A recent analysis by the National University of Colombia focusing on Amazon tourism revenue showed that the greatest percentage of travel expenditure goes to air transportation – operated by Brazilian and Chilean companies – and that the remainder is spent on accommodations and mostly remains in the city of Leticia, Colombia.
Tourism in the Amazon began more than fifty years ago, but it is only in the last 15 years that it has turned into an important source of prosperity for the region. The growing environmental consciousness and interest in the exploration of the world's largest tropical rainforest – with its rushing rivers and biodiversity – is motivating hundreds of tourists to visit the region. However, most of the tourism revenue is spent along the way, leaving little for the local communities.
According to Professor Germán Ignacio Ochoa, of the National University's Amazon Office, “the global view of the value chain illustrates the fact that the greatest percentage of expenditure goes towards air transportation and that the remainder is spent on accommodations and remains in the city of Leticia”.

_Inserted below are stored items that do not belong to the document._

DFT results

Compound & System & Functional & Remark & Longitudinal acoustic velocity along c (open circuit) [km/s] \\
\hline
wz-Al$_{0.67}$Sc$_{0.33}$N with Ge and compensating vacancies on 18.8% and 6.25% of the cation lattice sites, respectively & 0 GPa, Al$_{20}$Sc$_{16}$Ge$_{9}$N$_{48}$ quasirandom supercell, single configuration & DFT (LDA) & - & 7.75 \\
w-Al$_{0.67}$Sc$_{0.33}$N with Zn at 6.25% of the metal sites and charge-balancing vacancies at 2.08% of the N sites & 0 GPa, Al$_{29}$Sc$_{16}$Zn$_{3}$N$_{47}$ quasirandom supercell, single configuration & DFT-PBEsol & - & 8.13 \\
wurtzite Al0.75Sc0.25N with Hf on 6.25% of the cation sites and compensating vacancies on 2.08% of the cation sites & (0001) film at +2% biaxial strain, one quasi-random Al32Sc12Hf3N48 cell & DFT-r2SCAN & not checked against measurements & 8.02 \\
indium-doped wurtzite AlN (8.33% of cation sites) & (0001) thin film under +2% biaxial strain, one quasirandom Al$_{44}$In$_{4}$N$_{48}$ supercell & DFT-r2SCAN & not checked against measurements & 9.88 \\
lanthanum-doped wurtzite Ga$_{0.75}$Sc$_{0.25}$N (16.7% of cation sites) & 0 GPa, Ga$_{28}$Sc$_{12}$La$_{8}$N$_{48}$ quasirandom supercell, single configuration & DFT (LDA) & not checked against measurements & 6.30 \\
Ca-Hf co-doped wurtzite AlN with 8.33% Ca and 8.33% Hf on the cation sites & (0001) thin film under -3% biaxial strain, one quasirandom Al$_{40}$Ca$_{4}$Hf$_{4}$N$_{48}$ supercell & DFT-PBEsol & not checked against measurements & 9.16 \\
Zn-Ti co-doped wurtzite GaN with 16.7% Zn and 16.7% Ti on the cation sites & (0001) thin film under +2% biaxial strain, one quasirandom Ga$_{32}$Zn$_{8}$Ti$_{8}$N$_{48}$ supercell & DFT-r2SCAN & not checked against measurements & 7.25 \\
wurtzite AlN with Sc on 50% of the cation sites & (0001) film at +2% biaxial strain, one quasi-random Al24Sc24N48 cell & r²SCAN+rVV10 & not checked against measurements & 7.80 \\
Ca-Si co-doped wurtzite AlN with 8.33% Ca and 8.33% Si on the cation sites & (0001) thin film under +2% biaxial strain, one quasirandom Al$_{40}$Ca$_{4}$Si$_{4}$N$_{48}$ supercell & r²SCAN+rVV10 & not checked against measurements & 10.12 \\
w-GaN with Ca at 12.5% of the metal sites and charge-balancing vacancies at 4.17% of the N sites & 0 GPa, Ga$_{42}$Ca$_{6}$N$_{46}$ quasirandom supercell, single configuration & DFT-r2SCAN & not checked against measurements; the gap is narrow, which makes responses unsure & 7.19 \\
Be-Zr co-doped wurtzite AlN with 4.17% Be and 4.17% Zr on the cation sites & 0 GPa, Al$_{44}$Be$_{2}$Zr$_{2}$N$_{48}$ quasirandom supercell, single configuration & DFT-PBEsol & - & 10.25 \\
scandium-doped wurtzite AlN (25% of cation sites) & (0001) thin film under +2% biaxial strain, one quasirandom Al$_{36}$Sc$_{12}$N$_{48}$ supercell & DFT-r2SCAN & not checked against measurements & 9.02 \\
Li-In co-doped wurtzite ZnO with 4.17% Li and 4.17% In on the cation sites & 0 GPa, Zn$_{44}$Li$_{2}$In$_{2}$O$_{48}$ quasirandom supercell, single configuration & DFT (LDA) & not checked against measurements & 6.37 \\
indium-doped wurtzite AlN (16.7% of cation sites) & (0001) thin film under -2% biaxial strain, one quasirandom Al$_{40}$In$_{8}$N$_{48}$ supercell & r²SCAN+rVV10 & not checked against measurements & 9.97 \\
yttrium-doped wurtzite AlN (8.33% of cation sites) & (0001) thin film under -3% biaxial strain, one quasirandom Al$_{44}$Y$_{4}$N$_{48}$ supercell & r²SCAN+rVV10 & not checked against measurements & 10.64 \\
gadolinium-doped wurtzite AlN (33.3% of cation sites) & (0001) thin film under +1% biaxial strain, one quasirandom Al$_{32}$Gd$_{16}$N$_{48}$ supercell & DFT (LDA) & not checked against measurements & 6.79 \\
wurtzite ZnO with uncompensated vacancies on 2.08% of the O sites & stress-free, Zn48O47 cell & DFT-HSE06 & not checked against measurements & 6.29 \\
Mg-Si co-doped wurtzite AlN with 8.33% Mg and 8.33% Si on the cation sites & (0001) thin film under -1% biaxial strain, one quasirandom Al$_{40}$Mg$_{4}$Si$_{4}$N$_{48}$ supercell & DFT-PBEsol & not checked against measurements & 10.82 \\
beryllium-doped wurtzite ZnO (8.33% of cation sites) & (0001) thin film under +2% biaxial strain, one quasirandom Zn$_{44}$Be$_{4}$O$_{48}$ supercell & DFT (LDA) & not checked against measurements & 6.41 \\
Ga-Lu co-doped wurtzite AlN with 4.17% Ga and 4.17% Lu on the cation sites & 0 GPa, Al$_{44}$Ga$_{2}$Lu$_{2}$N$_{48}$ quasirandom supercell, single configuration & DFT-HSE06 & - & 10.04 \\
wurtzite AlN with B on 16.7% of the cation sites and Y on 16.7% of the cation sites & stress-free, one quasi-random Al32B8Y8N48 cell & DFT-HSE06 & - & 9.21 \\
wurtzite AlN with Y on 4.17% of the cation sites & stress-free, one quasi-random Al46Y2N48 cell & DFT-HSE06 & - & 10.60 \\
lutetium-doped wurtzite AlN (33.3% of cation sites) & (0001) thin film under -2% biaxial strain, one quasirandom Al$_{32}$Lu$_{16}$N$_{48}$ supercell & DFT-PBEsol & not checked against measurements & 6.63 \\
magnesium-doped wurtzite ZnO (33.3% of cation sites) & (0001) thin film under 0% biaxial strain, one quasirandom Zn$_{32}$Mg$_{16}$O$_{48}$ supercell & DFT-PBEsol & not checked against measurements & 6.70 \\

The professor explained that only 11% of tourism revenue reaches the indigenous communities which are usually tasked with organizing the local transportation, excursions, visits to communities, and local guides.
The ideas he puts forward result from the U.N. study which included field work within four indigenous communities, interviews with representatives of governmental agencies as well as from the private sector, participatory observations, and conservation workshops. The researchers also surveyed 300 tourists and reviewed all secondary information.
The professor warned that “despite the fact that the region – especially in Leticia and in the southern region of the Amazonian trapezoid – considers tourism to be the best alternative for the region's development, if this opinion is not in accordance with that of the local public institutions and leadership, it will fall short”.
While some family businesses have sprung up and while there has been an increase in employment and in the number of visitors to the region, tourism continues to be controlled by urban companies which come away with the lion's share of the profits.
Mr. Ochoa criticizes the emphasis which this region is placing on tourism since the packages offered by travel agencies are neglecting conservation and are leaving out any education of the tourists and are simply satisfying the demand for traditional hotel services.
Professor Ochoa commented on the fact that it is the indigenous organizations which should be the ones in control of tourism since the public officials who hold office in municipal administrations frequently change, preventing the elaboration of a long-term tourism strategy. The Amazon tourism revenue should stay within the communities.
A change of strategy for the improvement of tourism in the region should consider family oriented initiatives, reduction of mass tourism, offer of memorable experiences rather than of products, concentration of efforts for the preservation of cultures and territories as well as a better distribution of profits to the communities.